• WHAT YOU SHOULD DO:
According to the post about Git's conceptual model, where are changes added to specify that they should be recorded?

• EXTRACT TO READ:
Git is an ubiquitous tool in software engineering, but it is difficult to find an introduction to its mental model; Git users often repeat a set of memorized commands that work for most situations, resorting to colleagues when the cheat sheet fails. By understanding Git’s conceptual model, one is able to use the tool with independence, to employ it in new ways, and to solve problems faster; such payoff is possible because, with the mental model in mind, one can frame git problems as an operation on the commit history graph. More importantly, this becomes a habit.
In this post, we’ll go over Git’s conceptual model without mentioning a single command-line operation. Once the model is clear, we look at daily actions performed by developers and map those actions to Git concepts.
Saving Snapshots of the Project
A version control system is a program that keeps track of the state of a repository as it evolves through time, allowing us to go back and forth between states, to record new states, and to inspect the history of the repository. In Git, saving a new state of the repository consists of:
- Making changes to files or adding new files.
- Specifying which changes should be recorded by adding those changes to the staging area.
- Performing a commit operation.

• RECORDS:
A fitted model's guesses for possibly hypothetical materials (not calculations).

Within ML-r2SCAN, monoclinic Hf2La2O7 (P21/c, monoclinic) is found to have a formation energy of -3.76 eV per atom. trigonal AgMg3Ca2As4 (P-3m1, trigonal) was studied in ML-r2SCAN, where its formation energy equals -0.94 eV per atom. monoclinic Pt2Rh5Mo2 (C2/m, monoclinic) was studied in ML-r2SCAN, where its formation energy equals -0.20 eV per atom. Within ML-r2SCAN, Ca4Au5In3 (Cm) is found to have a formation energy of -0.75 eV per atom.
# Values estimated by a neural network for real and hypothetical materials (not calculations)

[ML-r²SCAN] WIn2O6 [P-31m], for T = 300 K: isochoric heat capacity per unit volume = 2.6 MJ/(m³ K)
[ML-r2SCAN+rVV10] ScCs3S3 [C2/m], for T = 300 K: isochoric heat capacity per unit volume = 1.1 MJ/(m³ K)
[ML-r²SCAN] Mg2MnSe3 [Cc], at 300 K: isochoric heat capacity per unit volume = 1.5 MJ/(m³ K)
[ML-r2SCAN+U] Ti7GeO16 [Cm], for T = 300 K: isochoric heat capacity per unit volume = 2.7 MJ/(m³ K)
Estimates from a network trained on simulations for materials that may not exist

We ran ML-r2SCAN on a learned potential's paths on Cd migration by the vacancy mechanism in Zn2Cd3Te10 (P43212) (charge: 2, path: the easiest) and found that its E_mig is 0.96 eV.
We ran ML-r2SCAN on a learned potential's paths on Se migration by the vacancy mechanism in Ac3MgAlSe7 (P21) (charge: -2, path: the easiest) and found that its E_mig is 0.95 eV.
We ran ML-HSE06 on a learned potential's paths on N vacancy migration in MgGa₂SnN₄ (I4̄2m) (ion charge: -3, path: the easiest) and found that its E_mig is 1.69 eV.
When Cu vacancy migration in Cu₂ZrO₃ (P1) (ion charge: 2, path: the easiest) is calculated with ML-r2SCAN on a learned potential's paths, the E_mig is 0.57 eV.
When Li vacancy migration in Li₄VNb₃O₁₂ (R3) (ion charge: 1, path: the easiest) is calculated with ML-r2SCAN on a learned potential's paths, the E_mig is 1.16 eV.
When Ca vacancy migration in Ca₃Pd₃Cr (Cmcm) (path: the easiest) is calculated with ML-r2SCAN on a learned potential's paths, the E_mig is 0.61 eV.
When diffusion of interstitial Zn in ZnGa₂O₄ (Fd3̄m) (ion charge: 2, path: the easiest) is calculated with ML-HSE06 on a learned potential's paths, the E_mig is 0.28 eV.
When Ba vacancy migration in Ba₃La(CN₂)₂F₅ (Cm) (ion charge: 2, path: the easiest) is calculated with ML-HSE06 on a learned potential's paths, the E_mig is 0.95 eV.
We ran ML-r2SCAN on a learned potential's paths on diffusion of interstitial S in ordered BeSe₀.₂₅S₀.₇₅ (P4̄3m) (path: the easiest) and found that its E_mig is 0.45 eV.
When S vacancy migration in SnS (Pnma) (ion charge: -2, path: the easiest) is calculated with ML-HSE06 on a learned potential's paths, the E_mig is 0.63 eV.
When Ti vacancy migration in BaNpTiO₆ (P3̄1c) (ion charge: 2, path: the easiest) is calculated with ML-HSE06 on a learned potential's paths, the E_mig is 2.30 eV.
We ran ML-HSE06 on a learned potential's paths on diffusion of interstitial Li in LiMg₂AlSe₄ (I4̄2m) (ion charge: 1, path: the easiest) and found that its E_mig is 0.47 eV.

• EXERCISE RESPONSE:
To the staging area.